It is observable that the "school-work" model of mathematics mostly presents us with obligations-to-study which are not well explained, apart from the usual threat-of-bad-grade and/or loss of funding. And, indeed, some of the traditional requirements are rather stylized, and have drifted over time, or have fallen out of sync somewhat with contemporary events, so the underlying utility can be obscured. But one should not be deceived by this picture of mathematics presented by "requirements" and such. Some things are very useful "even if they are required". :)

As some consolation, also the very model of "study" presented by school-math is itself considerably caricatured, in my opinion. The idea that one is not allowed to move forward without having done all the exercises and assimilated all the proofs of all the lemmas is needlessly and unhelpfully constrictive. Certainly not helpful in getting any larger perspective. Many of the usual exercises are merely makework, artificial, and not a good investment of time. A more mature and useful notion of "study" is to try to acquire awareness of the general pattern of events, some illuminating examples, and only return to low-level or foundational details when they become "action items", sort of thinking in terms of need-to-know.

That is, imagine there's no final exam, no quizzes, no weekly exercises to be graded, but that one should try be able to answer the "What's the point of this?" questions.

> **Problem to solve**: List the three things that the last paragraph of the text on studying mathematics asks the reader to imagine are absent.

> **Data provided**:
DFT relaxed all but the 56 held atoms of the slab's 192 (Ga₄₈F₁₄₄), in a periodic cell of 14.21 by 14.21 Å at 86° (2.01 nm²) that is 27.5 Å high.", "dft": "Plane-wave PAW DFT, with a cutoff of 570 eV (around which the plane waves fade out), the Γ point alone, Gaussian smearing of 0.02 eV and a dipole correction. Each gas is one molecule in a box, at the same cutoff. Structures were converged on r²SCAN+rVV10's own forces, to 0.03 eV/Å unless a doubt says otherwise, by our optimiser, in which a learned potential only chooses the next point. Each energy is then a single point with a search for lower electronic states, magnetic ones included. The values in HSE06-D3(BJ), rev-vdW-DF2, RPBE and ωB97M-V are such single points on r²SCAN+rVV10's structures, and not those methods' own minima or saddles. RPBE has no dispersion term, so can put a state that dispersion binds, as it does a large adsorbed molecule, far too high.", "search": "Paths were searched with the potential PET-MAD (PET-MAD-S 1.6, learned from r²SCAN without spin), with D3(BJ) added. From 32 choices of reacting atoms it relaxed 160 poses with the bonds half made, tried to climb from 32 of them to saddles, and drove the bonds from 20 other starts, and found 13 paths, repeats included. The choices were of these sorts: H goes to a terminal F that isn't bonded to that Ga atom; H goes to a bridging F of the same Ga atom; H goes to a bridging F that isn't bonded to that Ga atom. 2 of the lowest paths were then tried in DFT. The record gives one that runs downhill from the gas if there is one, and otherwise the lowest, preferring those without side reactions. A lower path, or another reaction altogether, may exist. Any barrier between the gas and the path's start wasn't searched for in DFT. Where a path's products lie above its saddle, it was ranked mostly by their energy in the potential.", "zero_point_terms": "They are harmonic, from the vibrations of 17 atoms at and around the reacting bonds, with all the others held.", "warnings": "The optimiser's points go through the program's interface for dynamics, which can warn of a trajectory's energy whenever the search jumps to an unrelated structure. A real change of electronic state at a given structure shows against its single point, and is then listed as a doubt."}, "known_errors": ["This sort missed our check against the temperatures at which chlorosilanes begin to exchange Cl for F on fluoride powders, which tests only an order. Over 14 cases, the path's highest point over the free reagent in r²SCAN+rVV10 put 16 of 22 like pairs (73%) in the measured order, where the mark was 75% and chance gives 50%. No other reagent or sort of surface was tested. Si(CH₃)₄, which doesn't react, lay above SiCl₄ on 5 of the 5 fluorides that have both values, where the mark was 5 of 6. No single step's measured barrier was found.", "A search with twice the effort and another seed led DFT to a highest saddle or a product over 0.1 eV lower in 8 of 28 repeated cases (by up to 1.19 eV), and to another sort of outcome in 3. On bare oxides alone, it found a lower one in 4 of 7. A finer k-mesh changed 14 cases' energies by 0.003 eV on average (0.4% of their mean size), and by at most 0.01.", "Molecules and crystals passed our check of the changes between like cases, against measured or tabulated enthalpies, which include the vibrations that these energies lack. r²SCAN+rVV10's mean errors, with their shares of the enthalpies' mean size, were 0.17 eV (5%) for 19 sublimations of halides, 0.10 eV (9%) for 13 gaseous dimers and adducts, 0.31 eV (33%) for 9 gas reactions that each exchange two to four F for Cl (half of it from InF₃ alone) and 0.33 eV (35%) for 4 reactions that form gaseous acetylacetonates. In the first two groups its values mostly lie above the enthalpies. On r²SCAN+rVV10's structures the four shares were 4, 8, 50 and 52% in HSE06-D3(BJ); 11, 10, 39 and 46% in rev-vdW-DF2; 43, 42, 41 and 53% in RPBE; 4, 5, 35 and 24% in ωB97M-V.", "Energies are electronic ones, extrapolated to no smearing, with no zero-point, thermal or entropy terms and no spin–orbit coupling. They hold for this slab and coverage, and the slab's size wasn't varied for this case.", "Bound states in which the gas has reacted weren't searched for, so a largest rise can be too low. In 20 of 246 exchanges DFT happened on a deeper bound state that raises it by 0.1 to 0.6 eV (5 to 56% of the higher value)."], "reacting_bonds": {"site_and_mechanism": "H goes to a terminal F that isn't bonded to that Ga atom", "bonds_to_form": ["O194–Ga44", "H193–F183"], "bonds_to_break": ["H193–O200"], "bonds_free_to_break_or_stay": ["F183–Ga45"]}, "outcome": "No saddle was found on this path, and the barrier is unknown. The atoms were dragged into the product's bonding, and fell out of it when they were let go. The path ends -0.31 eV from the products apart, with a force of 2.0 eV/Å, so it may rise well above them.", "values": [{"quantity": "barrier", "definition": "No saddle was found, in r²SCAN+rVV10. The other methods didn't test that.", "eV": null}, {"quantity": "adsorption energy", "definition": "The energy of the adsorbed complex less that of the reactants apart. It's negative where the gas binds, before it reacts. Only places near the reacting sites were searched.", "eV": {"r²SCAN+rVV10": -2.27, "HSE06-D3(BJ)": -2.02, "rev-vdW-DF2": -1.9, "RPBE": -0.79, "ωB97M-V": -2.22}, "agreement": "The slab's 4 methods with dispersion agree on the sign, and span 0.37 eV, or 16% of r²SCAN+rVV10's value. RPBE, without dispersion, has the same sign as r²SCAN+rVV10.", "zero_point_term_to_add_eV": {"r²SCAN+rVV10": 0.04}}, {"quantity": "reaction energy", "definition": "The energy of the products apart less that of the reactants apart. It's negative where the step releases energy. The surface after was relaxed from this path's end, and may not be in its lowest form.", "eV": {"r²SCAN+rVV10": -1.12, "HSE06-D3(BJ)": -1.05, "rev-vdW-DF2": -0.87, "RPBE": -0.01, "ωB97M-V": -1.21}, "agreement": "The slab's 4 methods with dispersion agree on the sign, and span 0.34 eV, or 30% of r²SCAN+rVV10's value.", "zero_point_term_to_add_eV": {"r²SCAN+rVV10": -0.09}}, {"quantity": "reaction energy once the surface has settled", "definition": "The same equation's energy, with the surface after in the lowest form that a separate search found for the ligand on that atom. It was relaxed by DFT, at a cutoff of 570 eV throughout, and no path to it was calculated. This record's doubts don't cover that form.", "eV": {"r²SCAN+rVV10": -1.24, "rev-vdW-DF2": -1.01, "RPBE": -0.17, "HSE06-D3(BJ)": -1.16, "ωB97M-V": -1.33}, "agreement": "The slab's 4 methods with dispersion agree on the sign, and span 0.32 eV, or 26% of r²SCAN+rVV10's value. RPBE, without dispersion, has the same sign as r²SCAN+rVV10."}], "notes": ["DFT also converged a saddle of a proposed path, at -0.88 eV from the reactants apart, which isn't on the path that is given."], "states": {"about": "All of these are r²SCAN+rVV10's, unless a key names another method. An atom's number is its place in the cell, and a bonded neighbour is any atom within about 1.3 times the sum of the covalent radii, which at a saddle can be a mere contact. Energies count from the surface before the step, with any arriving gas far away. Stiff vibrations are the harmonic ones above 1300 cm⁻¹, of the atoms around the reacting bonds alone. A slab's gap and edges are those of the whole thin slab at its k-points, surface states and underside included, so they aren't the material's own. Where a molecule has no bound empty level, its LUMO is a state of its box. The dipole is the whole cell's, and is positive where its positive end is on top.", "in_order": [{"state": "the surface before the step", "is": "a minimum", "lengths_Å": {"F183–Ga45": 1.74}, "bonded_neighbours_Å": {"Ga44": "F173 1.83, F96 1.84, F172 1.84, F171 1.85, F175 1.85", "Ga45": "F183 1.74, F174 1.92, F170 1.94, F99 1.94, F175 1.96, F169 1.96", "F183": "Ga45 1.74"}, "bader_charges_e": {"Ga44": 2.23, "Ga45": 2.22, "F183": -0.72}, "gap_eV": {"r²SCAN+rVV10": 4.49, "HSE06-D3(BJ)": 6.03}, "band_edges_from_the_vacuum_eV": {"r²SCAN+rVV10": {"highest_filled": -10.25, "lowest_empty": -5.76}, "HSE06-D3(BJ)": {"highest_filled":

> **Answer space**:
- a final exam
- quizzes
- weekly exercises to be graded